History partakes of the Genius of the People to whom it relates.

XXI. It is easy to discern, that history has more affinity to the genius of the people to whom it appertains, than to truth or the importance of events. All this science of history, such as it has been handed down to us, is the fruit of the passion the Greeks had for writing and relating stories. The history of antiquity, has communicated to us nought but such things, as had relation to the Greeks and the Romans. For, not to mention the continent of America, discovered in these latter ages, which is so extensive and important, that of other countries was not drawn out of oblivion, but only in proportion as their affairs were connected with the Greek and Roman histories. Profane history has scarce taken any notice of the Jews; and in the little it has said of them, there have been gross errors. It would likewise have made very little mention of the ancient Gauls, who extended their conquests and colonies almost over the whole world, if they had not given occasion to be taken notice of by their pillaging some of the Greek temples; and by the wars, offensive and defensive, which they had with the Romans. The four celebrated empires of the Assyrians, Persians, Greeks, and Romans, were not equal, either in their duration, or the extent of their conquests, to four other powers, of whom we have only a partial or trifling information; these are the Chinese, Scythians, Arabs, and Turks[2]. But, notwithstanding the obscurity of history with regard to these empires, we may venture to affirm, that of China exceeded that of Assyria, both in its duration, the number of its inhabitants, the policy of its government, and the extent of its limits. The Conquests of Almanzor, which comprehended Africa, to the Western Ocean, and almost all Spain, were more extensive than those of Cyrus. The conquests of Alexander can’t be compared with those of Tamerlane[3]. This conqueror subdued a portion of China, and opened a passage through Tartary and Muscovy, for the sake of serving the emperor of Constantinople, and triumphing over Bajazet; and, on his return home, aggregated to his dominions, the countries of Syria, Persia, and a part of India.

XXII. Our want of historical information, respecting those numerous swarms of courageous and powerful people, who came out of Northern Scythia, and, under different names, dismembered the whole Western Roman Empire, is very extraordinary; which they did many centuries before the original Turks of Eastern Scythia, who came from the coasts of the Caspian Sea, and were called in, as some say, by the emperors of Constantinople, and, as others say, by the kings of Persia; and who, upon the ruins of the Eastern, Roman, and Arabian empires, established a power more formidable than ever that of Rome had been[4]; the history of all which warlike and formidable people, is very little known.

Of the Passion for the wonderful.

XXIII. The love of the marvellous is one of the stumbling-blocks of history. There are some historians, who take a pleasure in relating incredible things, and seem as if they sympathized in the admiration which they produce in credulous readers.

XXIV. The passion for the prodigious, has been the cause of inventing many extraordinary stories. Justin tells us, that after the defeat of the Persians at the battle of Marathon, Cynegyrus, an Athenian, pursued the enemy in their flight; and when they in great disorder threw themselves into their ships, he, to prevent their escape, laid hold of one of the ships with his hands, but they being successively cut off, he seized and detained her with his teeth.
====================
● Exercise objective:
List the four powers that the passage on history names as those "of whom we have only a partial or trifling information".

● Extracted material:
====================
DFT results

tetragonal ScAlN₂(110) (P4/mmm), 19.3 Å film
functional: r²SCAN
mean distance to the closest neighbouring atom: 2.108 Å
z_max − z_min of the slab's atomic positions: 17.33 Å
smallest interatomic separation: 1.973 Å

trigonal PdAuSn₂(112̄0) (P3̄m1), 4.2 Å film
functional: GGA-PBEsol
density of states N(E) averaged over approximately EF ± 0.2 eV: 0.379 states/eV per atom

rhombohedral MgZnO₂ (R3̄m), neutral oxygen vacancy (V_{O}), 52-atom cell, from the pure elements
functional: LDA
remark: doubtful: it includes the strain energy of another functional's geometry
energy of formation: 5.59 eV

aluminum, slab cut parallel to the (111) plane, about 12 Å thick, with Cu for the outermost Al
functional: LDA
vacuum work function: 4.99 eV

Calculated properties

DFT-r2SCAN gives LuPtIn [P-62m] an E_form of -1.09 eV/atom.

DFT-r2SCAN predicts that MgPt5As [P4/mmm] has an E_form of -0.54 eV/atom.

DFT-r2SCAN predicts that TaPt6Zn [P4/mmm] has an E_form of -0.64 eV/atom.

DFT-r2SCAN gives BaPd2P2 [I4/mmm] an E_form of -0.82 eV/atom.

DFT-r2SCAN predicts that Cd4ZnTe5 [I-4] has an E_form of -0.57 eV/atom.

r²SCAN+rVV10 predicts that CaGa2Te4 [I422] has an E_form of -0.79 eV/atom.

DFT-r2SCAN gives V2NiAs3 [C2/m] an E_form of -0.52 eV/atom.

r²SCANh gives Lu2Si2O7 [C2/m] an E_form of -3.52 eV/atom.

Experiment gives BP (F-43m) a formation enthalpy of -115 kJ/mol (give or take 0.024, from β-rhombohedral boron and white phosphorus, at 298 K, by fluorine combustion calorimetry). DFT-r2SCAN gives zinc-blende BP an E_form of -0.48 eV/atom.

DFT-HSE06 gives In2AlP3 [I-4m2] an E_form of -0.46 eV/atom.

rev-vdW-DF2 gives Ga2Se5 [C2/m] an E_form of -0.38 eV/atom.

As measured, GaTe (C2/m) has a formation enthalpy of -78.8 kJ/mol (298 K, calorimetry). HSE06+D3 predicts that β-GaTe has an E_form of -0.39 eV/atom.

DFT-r2SCAN gives Na8Si7O18 [R-3c] an E_form of -2.67 eV/atom.

DFT-r2SCAN predicts that LiSbTeO6 [P-31c] has an E_form of -1.45 eV/atom.

r²SCAN+rVV10 predicts that Ag2CdSnSeS3 [Pc] has an E_form of -0.43 eV/atom.

DFT-r2SCAN predicts that SrIr4Ge2 [P42/mnm] has an E_form of -0.45 eV/atom.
Computed values

DFT-PBEsol run on ZrAg4(001) slab (space group Immm, orthorhombic), film 7.3 angstroms in thickness finished: vacuum work function = 3.55 eV
DFT-HSE06 run on Zr3Zn4In2(110) slab (space group C2/m, monoclinic), film 7.9 angstroms in thickness finished: vacuum work function = 4.21 eV
DFT-r2SCAN run on NbSe4 (space group P4/mcc, tetragonal) (remark: doubtful: it includes the strain energy of another functional's geometry) finished: E_f = -0.60 eV per atom
DFT-PBEsol run on CdO (cadmium monoxide) (space group P63mc, hexagonal), neutral missing Cd atom (site 1 of 2), O-rich environment, 32 atoms per supercell finished: E_form = 3.00 eV
LMBJ run on Ga2PAs (space group R3) finished: calculated largest spacing between adjacent energy levels near the Fermi level = 0.509 eV, calculated ε(lowest unoccupied) − ε(highest occupied) = 0.509 eV [lab value: Ga2PAs (alloy, F-43m): band gap 2.0 eV (300 K)]
DFT-r2SCAN run on MgTi5N6 (space group C2/m, monoclinic), Zr dopant on a Ti site (site 3 of 3), 1/15 substitution finished: average DOS within approximately ±0.4 eV of the Fermi level = 0.307 states/eV per atom
DFT-HSE06 run on CsRb2OsO4 (space group I-4m2, tetragonal), Rh dopant on an Os site, 1/4 substitution (remark: doubtful: the cells may differ in a second way, such as a distortion that only some of them made, so their differences needn't come from the stated change) finished: average DOS within approximately ±0.4 eV of the Fermi level = 0.009 states/eV per atom
DFT-r2SCAN run on Ca5As3 (space group P63/mcm, hexagonal), Si dopant on an As site, 16.7% Si-doped finished: unit-cell parameter a = 8.568 Å, unit cell dimension c = 6.737 Å, mean distance between the dopant and its 7 nearest neighbours = 3.049 Å, relative variation of the volume per atom = 0.723 %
====================
● Task result:
The four powers are the Chinese, the Scythians, the Arabs, and the Turks.